This EV smashed the world record for distance on a single charge
Enlarge / This is muc22, and it set a new record for electric vehicle range on a single charge, driving for six days inside this hangar. (credit: TUfast Eco Team)
It must be the season for student-set world records. Earlier this week, we learned that a Swiss team of student engineers set a new world record for the fastest electric vehicle 0-62 mph (0-100 km/h) time. Today's story features another EV designed and built by students, this time from the Technical University of Munich, and they took a lot longer to set the record.
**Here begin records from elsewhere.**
Calculations on the (1 3 1) ZrIr2Si surface in Cmcm, no. 63 with r2SCAN meta-GGA yield a work function of 4.36 eV.
With r2SCAN meta-GGA, we obtain for the (0 0 1) RhCa3C4 surface in C2/m, no. 12 a work function of 2.41 eV.
With r2SCAN meta-GGA, we obtain for the (1 0 1) GaPtSm surface in Pnma, no. 62 a work function of 3.06 eV.
Calculations on the (1 0 1) Sn2NiY3 surface in Pnma, no. 62 with r²SCAN+rVV10 yield a work function of 3.19 eV.
Calculations on the (11-1) surface of Ca5Cu2 in C2/c with r2SCAN meta-GGA yield a work function of 2.82 eV.
Calculations on the (0 1 0) Al4ZnBa3 surface in Pmmn, no. 59 with r2SCAN meta-GGA yield a work function of 1.63 eV.
Calculations on the (100) surface of HfNi2ZnAl4 in I4/mmm (no spin) with r2SCAN meta-GGA yield a work function of 4.42 eV.
With r2SCAN meta-GGA, we obtain for the (10-10) In2Hf6N surface in P-3m1, no. 164 a work function of 4.11 eV.
With r2SCAN meta-GGA, we obtain for the (0 0 1) Ni3Fe2 surface in I4/mmm, no. 139 a work function of 4.42 eV.
With r2SCAN meta-GGA, we obtain for the (1 1 2) CuHfGeAs surface in P4/nmm, no. 129 a work function of 4.43 eV.
With r²SCAN+rVV10, we obtain for the (10-11) In2S surface in R-3m, no. 166 a work function of 3.81 eV.
With r2SCAN meta-GGA, we obtain for the (1 3 0) Tl4Pt2Er5 surface in Pbam, no. 55 a work function of 3.90 eV.
With r2SCAN meta-GGA, we obtain for the (1 0 1) Ga8CoZr2 surface in P4/mmm, no. 123 (without spin polarization) a work function of 4.15 eV.
Calculations on the (1 1 0) Ir3Os surface in Pm-3m, no. 221 with r2SCAN meta-GGA yield a work function of 5.00 eV.
With r2SCAN meta-GGA, we obtain for the (331) surface of D03 Ta3W in Fm-3m a work function of 4.32 eV.
Calculations on the (11-20) surface of FeCo5 in P-3m1 with r2SCAN meta-GGA yield a work function of 4.84 eV.
With r2SCAN meta-GGA, we obtain for the (0 1 0) CrB-type GaLa surface a work function of 2.50 eV.
Calculations on the (110) surface of ZrCu4Ag in F-43m with DFT (PBEsol) yield a work function of 4.55 eV.
Calculations on the (1 1 0) Bi4Ti4Hf surface in I4/m, no. 87 with DFT (PBEsol) yield a work function of 4.13 eV.
With r2SCAN meta-GGA, we obtain for the (10-10) surface of Ti3Nb3Sn2 in R32 a work function of 3.88 eV.
Calculations on the (201) surface of CaMg4Au2 in P42/mnm with r2SCAN meta-GGA yield a work function of 3.55 eV.
With r2SCAN meta-GGA, we obtain for the (0 1 0) Ag5Mg surface in Cmmm, no. 65 a work function of 4.13 eV.
With r2SCAN meta-GGA, we obtain for the (0 0 1) NiCoScSi3 surface in I4/mmm, no. 139 (without spin polarization) a work function of 5.21 eV.
Calculations on the (01-15) surface of Hf2ZrCo9 in R-3m with r2SCAN meta-GGA yield a work function of 4.03 eV.
Calculations on the (112) surface of SrAu2Ga2 in P4/nmm with r2SCAN meta-GGA yield a work function of 3.60 eV.
Calculations on the (0 0 1) Ir3WTi4 surface in I4/mmm, no. 139 with r2SCAN meta-GGA yield a work function of 4.16 eV.
With r2SCAN meta-GGA, we obtain for the (0 0 1) Sc3Se2S2 surface in C2/m, no. 12 a work function of 4.28 eV.
Calculations on the (100) surface of Y5Ir4Ge10 in P4/mbm with r2SCAN meta-GGA yield a work function of 4.12 eV.
With r2SCAN meta-GGA, we obtain for the (301) surface of Nb4Ni4Si7 in I4/mmm (no spin) a work function of 4.65 eV.
Calculations on the (10-13) TiHf2N surface in P6_3/mmc, no. 194 with r2SCAN meta-GGA yield a work function of 4.06 eV.
Calculations on the (0 0 1) Zn10LaCa surface in Pmmm, no. 47 with r2SCAN meta-GGA yield a work function of 3.17 eV.
Calculations on the (1 0 3) GaY3S2 surface in Immm, no. 71 with r2SCAN meta-GGA yield a work function of 3.22 eV.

crystal	symmetry	theory	result
Ba4FeRuO8	Cmmm	r2SCAN+U	square root of the per-axis mean-square displacement (MSD) of Ba at 0 K 0.035 Å; square root of the per-axis mean-square displacement (MSD) of Fe at 0 K 0.041 Å; square root of the per-axis mean-square displacement (MSD) of Ru at 0 K 0.030 Å; square root of the per-axis mean-square displacement (MSD) of O at 0 K 0.060 Å
CaSbAsO₆	P3̄1c, #163	r2SCAN	specific heat at constant volume at 298 K 0.480 J/g·K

Simulation summary

[WC] BaPb4S6Sn in No. 12: average electron effective mass = 0.19 m_e
[LDA] MgO (magnesium oxide) in No. 216: bulk modulus B_0 = 132 GPa; vs expt.: MgO (periclase, Fm-3m): bulk modulus 162.2 GPa (adiabatic, ultrasonic)
[r²SCAN] AsGaIn4P4 in No. 160: harmonic mean of the directional hole effective masses = 0.161 m_e
[PET-OMat-S (machine-learned potential)] MgTl2Cl4 in C2/m: volume per atom = 28.5 A^3/atom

DFT results

- Hdmap adsorbed on Al/Ni-terminated NiAl(110), Hdmap: 1-dimethylamino-2-propanol: detailed balance with unit sticking on rev-vdW-DF2 (remark: this method missed its lab check on binding energies) log10 of the desorption rate constant in s⁻¹ (200 °C) 6.5, log10 of the desorption rate constant in s⁻¹ (300 °C) 8.4, log10 of the desorption rate constant in s⁻¹ (400 °C) 9.7
- surface-bound SiHCl$_{3}$ on silicon-terminated Mo$_{5}$Si$_{3}$(110): detailed balance with unit sticking on optB88-vdW//rev-vdW-DF2 (remark: the same calculation in rev-vdW-DF2 missed its lab check on binding energies) log10 of the desorption rate constant in s⁻¹ (200 °C) 11.3, log10 of the desorption rate constant in s⁻¹ (300 °C) 12.0, log10 of the desorption rate constant in s⁻¹ (400 °C) 12.4
- CH$_{3}$CH$_{2}$C(O)CHCHCCH_ads on molybdenum (110): detailed balance with unit sticking on RPBE//rev-vdW-DF2 (remark: the same calculation in rev-vdW-DF2 missed its lab check on binding energies) log10 of the desorption rate constant in s⁻¹ (200 °C) -23.3, log10 of the desorption rate constant in s⁻¹ (300 °C) -15.6, log10 of the desorption rate constant in s⁻¹ (400 °C) -10.2
- AlH$_{3}$ adsorbed on the Al/Sc-terminated Al$_{3}$Sc(111) surface: detailed balance with unit sticking on r2SCAN+rVV10//rev-vdW-DF2 (remark: the same calculation in rev-vdW-DF2 missed its lab check on binding energies; some starts fell apart, so it may be short-lived) log10 of the desorption rate constant in s⁻¹ (200 °C) -6.0, log10 of the desorption rate constant in s⁻¹ (300 °C) -2.2, log10 of the desorption rate constant in s⁻¹ (400 °C) 0.4
- surface-bound CH$_{3}$I on silicon-terminated CoSi$_{2}$(111): detailed balance with unit sticking on optB88-vdW//rev-vdW-DF2 (remark: the same calculation in rev-vdW-DF2 missed its lab check on binding energies) log10 of the desorption rate constant in s⁻¹ (200 °C) 11.3, log10 of the desorption rate constant in s⁻¹ (300 °C) 11.9, log10 of the desorption rate constant in s⁻¹ (400 °C) 12.3
- adsorbed CH$_{3}$NH$_{2}$ on the Si-terminated (011) facet of IrSi (axes chosen so that b < a < c): detailed balance with unit sticking on rev-vdW-DF2 (remark: this method missed its lab check on binding energies) log10 of the desorption rate constant in s⁻¹ (200 °C) 1.1, log10 of the desorption rate constant in s⁻¹ (300 °C) 3.7, log10 of the desorption rate constant in s⁻¹ (400 °C) 5.6
- surface-bound MoI$_{3}$ on silicon-terminated Mo$_{3}$Si(110): detailed balance with unit sticking on RPBE//rev-vdW-DF2 (remark: the same calculation in rev-vdW-DF2 missed its lab check on binding energies) log10 of the desorption rate constant in s⁻¹ (200 °C) -15.8, log10 of the desorption rate constant in s⁻¹ (300 °C) -9.8, log10 of the desorption rate constant in s⁻¹ (400 °C) -5.7
- Hacac adsorbed on Rh(111), Hacac: acetylacetone (enol): detailed balance with unit sticking on r2SCAN+rVV10//rev-vdW-DF2 (remark: the same calculation in rev-vdW-DF2 missed its lab check on binding energies; the slab's lower magnetic state isn't used) log10 of the desorption rate constant in s⁻¹ (200 °C) -2.1, log10 of the desorption rate constant in s⁻¹ (300 °C) 1.7, log10 of the desorption rate constant in s⁻¹ (400 °C) 4.3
When YAuO$_{3}$ (space group Pbcm) is calculated with r2SCAN, the mean electron effective mass is 2.30 m_e.
We ran r2SCAN on CaMgAu$_{2}$ (space group R$\bar{3}$m) and found that its states at Fermi level with spin-orbit coupling is 0.44 per eV per atom.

DFT results

Within PET-OMat-S (machine-learned potential), BaNa9 (11-20) [P-6m2, no. 187] (7.8-Å-thick slab) is found to have a surface energy σ of 0.18 J m-2.
Within SevenNet-l3i5 (machine-learned potential), LaSi2NbO8 (100) [I-4m2, no. 119] (7.0-Å-thick slab) is found to have a surface energy σ of 0.44 J m-2.
MoFePt2 (110) [P4/mmm, no. 123] (3.8-Å-thick slab) was studied in EAM (force field), where its surface energy σ equals 2.46 J m-2.
WCoB (001) [Pnma, no. 62] (13.1-Å-thick slab) was studied in DFT (PBEsol), where its surface energy σ equals 4.36 J m-2.
ZrO2 (100) [P42/nmc, no. 137] (5.4-Å-thick slab) was studied in DFT (PBE) (remark: doubtful: it includes the strain energy of another functional's geometry), where its surface energy σ equals 1.53 J m-2. Experimentally, ZrO2 (tetragonal, P42/nmc) has a mean surface energy of 0.9 J/m² (powder, nanostructure, surface enthalpy, nanocrystalline, area from XRD crystallite size, oxide melt solution calorimetry).
Within optB88-vdW, the (10-10) surface of AuCuSn2 [P-3m1] (3.7 Å film) (remark: doubtful: it includes the strain energy of another functional's geometry) is found to have a surface energy σ of 0.84 J m-2.
GaPO4 (100) [I-4, no. 82] (9.9-Å-thick slab) was studied in DFT (PBE) (remark: doubtful: it includes the strain energy of another functional's geometry), where its surface energy σ equals 0.87 J m-2.
Within CHGNet 0.3.0 (machine-learned potential), bcc Fe (110) (4.0-Å-thick slab) is found to have a surface energy σ of 1.26 J m-2. In the lab, Fe (Im-3m) shows a mean surface energy of 2.1 J/m² (generally measured just below the melting point).
Within DFT (PBEsol), SrBi3 (111) [Pm-3m, no. 221] (8.6-Å-thick slab) is found to have a surface energy σ of 0.45 J m-2.
Within DFT (r2SCAN), the (110) surface of IrCoCdSi [P4mm] (6.0 Å film) (remark: doubtful: it includes the strain energy of another functional's geometry) is found to have a surface energy σ of 1.68 J m-2.
CoNiSi2 (010) [Pmn21, no. 31] (5.2-Å-thick slab) was studied in PET-OMat-S (machine-learned potential), where its surface energy σ equals 2.32 J m-2.
Within DFT (PBE), InP (110) (8.4-Å-thick slab) is found to have a surface energy σ of 0.58 J m-2. Experiment gives it a surface energy of 0.86 J/m² (single crystal, (110) face, indentation bend fracture).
Calculated properties

## Ru4WV5 (P4/mmm), (101)-oriented surface, 11.7 Å film
LDA results
remark: doubtful: it includes the strain energy of another functional's geometry
surface energy: 3.53 J m-2

## K2NiF4-type dicalcium silicate, lutetium-for-calcium substitution (Lu_Ca), 1 in 10
r2SCAN results
length of lattice vector a: 3.551 Å
unit cell dimension c: 11.68 Å
⟨dNN⟩ (dopant site, 9-fold coordination): 2.422 Å
volumetric strain based on volume per atom: -0.496 %

## CoAuF6 (P-1), sheet, 2 layers
r2SCAN results
EA: 7.33 eV

## CuNa5O2S (P4/mmm), magnesium-for-copper substitution (Mg_Cu), 1 in 4
r2SCAN results
substitution energy E_sub: -0.54 eV

## Sr2FeNiO6 (Fm-3m), neutral Ni-on-Fe antisite, 40-atom cell
vdW-DF results
average DOS within approximately ±0.4 eV of the Fermi level: 0.742 states/eV per atom
highest spin moment of any atom: 2.597 Bohr magnetons

## Co2GaGe (Fm-3m), neutral Ga vacancy, 32-atom cell, from the pure elements
PBEsol results
remark: doubtful
defect formation energy: 0.98 eV

## niobium tetratelluride (C2/c), cobalt-for-niobium substitution (Co_Nb), 1 in 6
PBEsol+DMFT results
highest long-lived on-site d-electron moment in the paramagnetic (PM) phase: 2.500 Bohr magnetons
instantaneous d-shell moment (maximum over sites): 2.648 Bohr magnetons

## In5Ga3Te2Se6 (Cm)
PET-OMAD-S+D3(BJ) (machine-learned potential) results
lowest zone-centre optic mode frequency (negative when imaginary): 32.18 cm⁻¹

## Pt9MnZr2 (P4/mmm), neutral zirconium-on-platinum antisite (Zr_Pt) (site 1 of 4), 24-atom cell
PBEsol results
average DOS within approximately ±0.4 eV of the Fermi level: 0.406 states/eV per atom
spin polarization around the Fermi energy: -1.88 %
total magnetization of the cell: 8.442 Bohr magnetons
highest spin moment of any atom: 3.714 Bohr magnetons

## Mg2HgCd3O6 (P1)
r2SCAN results
me*: 0.20 m_0

## Pt9Fe2V (P4/mmm)
PBEsol results
average DOS within approximately ±0.4 eV of the Fermi level: 1.100 states/eV per atom
spin polarization around the Fermi energy: -21.26 %
highest spin moment of any atom: 3.341 Bohr magnetons

## Cd2SSe (I-42d), (110) surface, 6.3 Å film
vdW-DF-cx results
theoretical Eg: 1.78 eV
First-principles data

formula & case & method & remark & result \\
\hline
a-SiO2 with a surface fluorine concentration of 4.1 at./nm² & etch step (*O)SiF3 + HF(g) + NH3(g) → *OH + NH3(g) + SiF4(g) (HF breaking the last Si-O back bond, with NH3 as the proton's relay; once the site has reacted with 1 HF), reaction site: Si, initial bonds to F: 1.56, 1.57 and 1.57 Å, to O: 1.61 Å, bond broken: 1.61 Å, cell area: 1.45 nm² & HSE06-D3(BJ)//r²SCAN+rVV10 & r2SCAN+rVV10 missed its lab check on barriers; a barrierless path may exist; a higher saddle may lie on the way; a lower adsorbed state, with the proton already passed, may exist; one patch of a glass that a learned potential made; one site of one small amorphous model; the saddle covers only a later part of the step; the surface is metastable, as it has a lower form & activation barrier (from the adsorbed state) 0.11 eV; overall barrier (largest rise from any state to a later one, desorption included) 1.09 eV \\
Si(111) with a monolayer of hydrogen (one H bound to each top Si) & reaction Si-H* + Si2Cl6 → Si-Si(SiCl3)Cl2* + HCl (ligand exchange on a hydrogen-ended surface; SiCl3 = trichlorosilyl), A_cell = 1.15 nm² & HSE06-D3(BJ)//r²SCAN+rVV10 & not checked against measurements & activation barrier (from the adsorbed state) 2.38 eV; transition-state energy (relative to the separated reactants) 1.88 eV; reverse barrier (from the adsorbed products) 1.94 eV; overall barrier (largest rise from any state to a later one, desorption included) 2.38 eV \\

With HSE03, we obtain for a (010)-oriented surface of Ta2O5 in Cmmm (13.0 Å thick film) an IP of 6.5 eV.

Calculations on the (110) surface of ScGaAl2P4 in P4/mmm (12.9 Å film) with SevenNet-0 (machine-learned potential) yield an E_surf of 0.5 J/m².

With PBEsol, we obtain for In3Al2GaN6 in Cm an average distance between Ga and its 4 nearest neighbours of 1.994 angstrom and an average distance between Al and its 4 nearest neighbours of 1.922 angstrom.

With PBEsol, we obtain for the (110) surface of TiTaAl2 in Pmmm (6.9 Å film) an average DOS within approximately ±0.2 eV of the Fermi level of 1.053 states/eV per atom.

With PBEsol, we obtain for MoSi3C4 in P3m1 (remark: doubtful: the average over energy may be far from the value at the Fermi level itself, and can even change the other way) an average DOS within approximately ±0.4 eV of the Fermi level of 0.312 states/eV per atom.

Calculations on a (0001)-oriented surface of ilmenite-type MgGeO3 (13.9 Å thick film) with HSE06@PBE yield an IP of 7.1 eV.

With HSE06, we obtain for a (010)-oriented surface of MgGeP2 in Pna2_1 (16.3 Å thick film) an electron affinity χ of 3.8 eV.

Calculations on a (100)-oriented surface of IrSbTe in Pca2_1 (6.4 Å thick film) with revPBE yield an electron affinity χ of 4.3 eV.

When multilayer MoS₂ with 4 layers in AbA/BcB/CaC/BcB registry (bottom-up stacking notation, uppercase anions) is calculated with rev-vdW-DF2 (remark: not checked against measurements), the lattice constant (fixed at the monolayer value) is 3.163 Å, the interlayer E_bind (per interface) is 22.66 meV/Å², the potential step (top vacuum minus bottom vacuum) is -63.1 mV and the vertical 2D polarization (up is positive) is -0.559 pC/m.

When an O atom (neighbours In at 2.05 Å (which has 5 O), In at 2.08 Å (6 O), In at 2.12 Å (6 O); 3.73 Å from the defect) at an O vacancy (charge 0; the missing O was bonded to 2 In and 1 Ga; nearest metals Ga at 1.1 Å, In at 2.0 Å, In at 3.0 Å, Zn at 3.2 Å and In at 3.6 Å) in InGaZnO₄ quenched into the amorphous state at 270 K ps⁻¹ is calculated with LAK ΔSCF on r2SCAN geometries (remark: not checked against measurements; a learned potential made the glass; includes a lasting rearrangement of the glass), the ΔEB(O 1s) with respect to the pristine-film O average is -0.75 eV.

First-principles data

With GGA-PBEsol, we obtain for Pb2FeNbO6 (Fm-3m) (+1.6% uniaxial strain along [110]) (remark: not the ground state; doubtful: two programs disagree under PBEsol) a DOS near EF (about ±0.2 eV) of 0.192 states/eV per atom.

Calculated properties

Within r2SCAN, BaCa2Sb2 (space group P-3m1, trigonal) is found to have a bulk modulus of 32 GPa.
V3Pd (space group Cmmm, orthorhombic) was studied in PBEsol, where its polycrystalline Poisson's ratio ν (Hill average) equals 0.387, its polycrystalline longitudinal elastic wave velocity v_l equals 5.850 km s⁻¹, its isotropic aggregate V_S equals 2.508 km s⁻¹ and its Debye temperature Θ_D from the average sound velocity equals 355.8 K.
Within LDA, delafossite copper gallium oxide (space group R-3m, rhombohedral) is found to have a wavenumber of the lowest-lying optical phonon at the Brillouin zone centre (negative if imaginary) of 131.7 1/cm.
MgSc2Hf (space group P4/mmm) was studied in HSE06, where its computed band-gap energy equals 0.00 eV.
ScAgCuAl (space group F-43m) was studied in r2SCAN, where its a-axis lattice constant equals 6.375 angstrom, its crystal density equals 6.240 g cm⁻³ and its ⟨d_NN⟩ equals 2.760 angstrom.
YNi3Zn2 (space group Cmmm, orthorhombic) was studied in PBEsol, where its polycrystalline longitudinal elastic wave velocity v_l equals 5.311 km s⁻¹, its isotropic aggregate V_S equals 2.816 km s⁻¹ and its Debye temperature Θ_D from the average sound velocity equals 387.8 K.
Within PBEsol+DMFT, rhombohedral perovskite LaCuO3 (+2.4% uniaxial strain along [0001], other dimensions held) is found to have a largest long-lived d-shell local moment in the paramagnetic state of 0.109 μB, a max. d-shell μ_inst of 0.940 μB and a ratio of the quasiparticle effective mass to the band mass of 1.326.
CdIn2GeSb2As2 (space group Fmm2, orthorhombic) was studied in PET-OMat-S+D3(BJ) (machine-learned potential), where its ΔE_f equals -0.01 eV/atom.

The car, called muc22, looks more conventional than the Swiss speedster, if only a little. The diminutive coupe in this case was built for efficiency, and in a six-day test at Munich airport, it set a new distance record on a single charge (for a non-solar EV): 1,599 miles (2,574 km), with less battery capacity than many plug-in hybrids-just 15.5 kWh.
The specs for muc22 are extreme, but they're on the far other side of the scale compared to something like a Pininfarina Battista hypercar. For one thing, the streamlined EV has a top speed of just 26 mph (42 km/h) and weighs just 374 lbs (170 kg) without a driver. The airflow-optimized shape has faired-in rear wheels and a drag coefficient of just 0.159; more importantly, though, it has a pretty tiny frontal area (it's only 39.4 inches/1,000 mm tall and 47.2 inches/1,200 mm wide).